• HOW TO COMPLETE THIS TASK
From the provided text on flood susceptibility maps and ANNs in southern Ontario, list the five watersheds selected for the research, giving the area stated for each.

The proposed ANN-SMOTE ensemble is compared to the existing commonly used models to establish its baseline performance for the Don River watershed in Southern Ontario, Canada. As few studies assess model generalization, and none using ANN ensembles, we propose testing the ANN-SMOTE’s model performance on four independent test watersheds within Southern Ontario. This novel research aims to demonstrate the generalizability of ANNs in producing accurate FSMs for independent watersheds whose inputs were not part of the ANN calibration, thereby contributing to a better understanding of the predicative ability of ANNs. In doing so, the ANN’s utility and applicability is highlighted not only for data scarce regions but introduces the ANN as an alternative or complementary approach to physically based and qualitative models for updating outdated FSMs. Finally, given the prevalence of the flood point inventory (FPI) approach, we assess the performance of conventional ANN’s developed in this manner to the baseline performance of the ANN-SMOTE model developed using a larger number of training samples. This comparison is missing in existing literature, signifying a necessary comparison to further the understanding and application of the FPI method within FSM studies. The findings of this study highlight the superiority of FSMs produced using the ANN-SMOTE ensemble, and may be easily expanded to advancing generalization frameworks and uncertainty quantification within the FPI approach.

2. Materials and methods

2.1. Study area

Five watersheds from southern Ontario were selected for this research: the Don, Highland, Humber, Etobicoke and Mimico River watersheds, as shown in . These watersheds lie within the Toronto and Region Conservation Area (TRCA) jurisdiction – the local government authority in charge of flood protection – who provided the existing modelled floodplain maps used to build the ANNs. These five watersheds were selected out of the ten within the TRCA jurisdiction, as they contain eight out of the top ten Flood Vulnerable Areas (FVAs) identified by the TRCA (IBI Group Citation2019). These FVAs consist of clusters of roads and structures that have experienced and are expected to be susceptible to riverine flooding under severe and less severe storms, presenting a risk to both human life and economic welfare (IBI Group Citation2019). Of the five selected watersheds, the Don River watershed was selected as the training watershed as it is the most densely populated, with an area of 360 km², home to 1.4 million residents and has the commercial and financial centre of the City of Toronto within its boundaries. The independent test watersheds are the Highland, Humber River, Etobicoke and Mimico watersheds. The Highland watershed is the most urbanised of all five, with over 89% urban landcover and an area of 102 km². The Humber River watershed is the largest, with an area of 911 km² and 600 waterbodies. It is home to approximately 1 million inhabitants and has 37% urban landcover. Etobicoke has an area of 212 km² and approximately 67% urban landcover. Finally, Mimico is the smallest watershed with an area of 78 km² and 88% urban landcover.

• INPUT DATA
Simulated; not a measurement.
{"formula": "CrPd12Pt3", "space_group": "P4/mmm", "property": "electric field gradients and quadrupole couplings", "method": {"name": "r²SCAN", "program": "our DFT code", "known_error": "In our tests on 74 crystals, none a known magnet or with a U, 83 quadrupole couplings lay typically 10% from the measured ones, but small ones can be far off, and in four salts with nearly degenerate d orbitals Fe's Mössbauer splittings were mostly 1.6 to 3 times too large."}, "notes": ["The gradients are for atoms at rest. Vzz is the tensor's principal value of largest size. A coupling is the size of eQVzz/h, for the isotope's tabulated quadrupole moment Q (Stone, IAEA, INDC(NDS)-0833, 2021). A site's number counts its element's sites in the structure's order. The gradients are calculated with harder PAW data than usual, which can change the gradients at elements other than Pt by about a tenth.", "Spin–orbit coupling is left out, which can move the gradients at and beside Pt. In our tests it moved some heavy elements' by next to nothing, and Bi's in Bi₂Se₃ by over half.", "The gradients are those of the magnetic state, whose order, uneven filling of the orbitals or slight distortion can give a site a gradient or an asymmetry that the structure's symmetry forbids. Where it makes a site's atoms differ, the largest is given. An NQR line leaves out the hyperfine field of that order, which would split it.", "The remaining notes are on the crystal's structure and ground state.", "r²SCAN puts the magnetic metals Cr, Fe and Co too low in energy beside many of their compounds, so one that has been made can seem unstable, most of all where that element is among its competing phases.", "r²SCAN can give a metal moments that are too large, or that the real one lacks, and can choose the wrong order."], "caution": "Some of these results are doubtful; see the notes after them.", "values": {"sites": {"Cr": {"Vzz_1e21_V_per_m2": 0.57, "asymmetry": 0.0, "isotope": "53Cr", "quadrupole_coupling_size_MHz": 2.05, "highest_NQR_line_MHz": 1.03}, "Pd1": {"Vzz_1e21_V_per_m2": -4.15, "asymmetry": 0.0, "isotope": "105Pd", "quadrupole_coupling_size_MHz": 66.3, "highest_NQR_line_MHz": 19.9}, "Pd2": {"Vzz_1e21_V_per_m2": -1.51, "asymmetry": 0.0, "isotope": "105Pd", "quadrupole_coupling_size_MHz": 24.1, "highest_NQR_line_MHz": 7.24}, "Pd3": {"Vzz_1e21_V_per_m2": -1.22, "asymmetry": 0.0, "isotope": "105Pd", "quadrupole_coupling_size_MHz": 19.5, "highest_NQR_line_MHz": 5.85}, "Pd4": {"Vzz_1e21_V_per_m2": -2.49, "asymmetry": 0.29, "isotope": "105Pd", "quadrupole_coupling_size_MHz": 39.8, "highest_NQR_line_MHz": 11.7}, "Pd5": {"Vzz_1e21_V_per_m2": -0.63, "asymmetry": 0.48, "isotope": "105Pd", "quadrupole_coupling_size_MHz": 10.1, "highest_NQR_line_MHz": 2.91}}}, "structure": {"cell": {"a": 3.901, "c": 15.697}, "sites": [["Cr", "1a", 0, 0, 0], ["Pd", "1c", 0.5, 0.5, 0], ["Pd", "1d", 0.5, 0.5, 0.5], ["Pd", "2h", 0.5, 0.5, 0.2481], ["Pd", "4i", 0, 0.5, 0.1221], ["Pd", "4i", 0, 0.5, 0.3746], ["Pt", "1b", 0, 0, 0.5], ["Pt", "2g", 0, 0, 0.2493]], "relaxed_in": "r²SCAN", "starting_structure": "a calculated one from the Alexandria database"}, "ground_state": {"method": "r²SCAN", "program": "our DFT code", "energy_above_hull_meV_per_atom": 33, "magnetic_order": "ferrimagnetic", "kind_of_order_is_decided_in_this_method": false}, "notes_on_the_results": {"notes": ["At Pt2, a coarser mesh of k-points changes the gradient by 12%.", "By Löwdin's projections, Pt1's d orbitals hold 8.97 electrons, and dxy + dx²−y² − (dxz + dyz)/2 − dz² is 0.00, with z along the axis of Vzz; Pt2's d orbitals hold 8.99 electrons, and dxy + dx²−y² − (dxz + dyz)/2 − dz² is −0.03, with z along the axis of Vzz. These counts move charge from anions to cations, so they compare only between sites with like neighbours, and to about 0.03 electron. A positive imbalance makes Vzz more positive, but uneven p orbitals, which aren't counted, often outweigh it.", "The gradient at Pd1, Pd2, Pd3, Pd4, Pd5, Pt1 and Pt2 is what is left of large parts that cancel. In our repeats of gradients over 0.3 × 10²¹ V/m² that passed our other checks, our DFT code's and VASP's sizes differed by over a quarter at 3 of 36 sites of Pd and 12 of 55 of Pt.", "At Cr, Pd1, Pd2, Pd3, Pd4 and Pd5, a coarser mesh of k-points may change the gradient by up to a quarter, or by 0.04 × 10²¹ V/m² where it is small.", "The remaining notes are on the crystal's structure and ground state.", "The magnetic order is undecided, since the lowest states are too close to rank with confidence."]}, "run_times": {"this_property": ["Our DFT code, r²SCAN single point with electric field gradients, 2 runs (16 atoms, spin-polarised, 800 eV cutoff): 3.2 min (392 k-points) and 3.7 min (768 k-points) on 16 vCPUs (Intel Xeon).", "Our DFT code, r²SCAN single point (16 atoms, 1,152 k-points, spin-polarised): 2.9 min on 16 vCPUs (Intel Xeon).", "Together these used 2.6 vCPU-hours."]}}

• EXERCISE ANSWER
- Don: 360 km²
- Highland: 102 km²
- Humber: 911 km²
- Etobicoke: 212 km²
- Mimico: 78 km²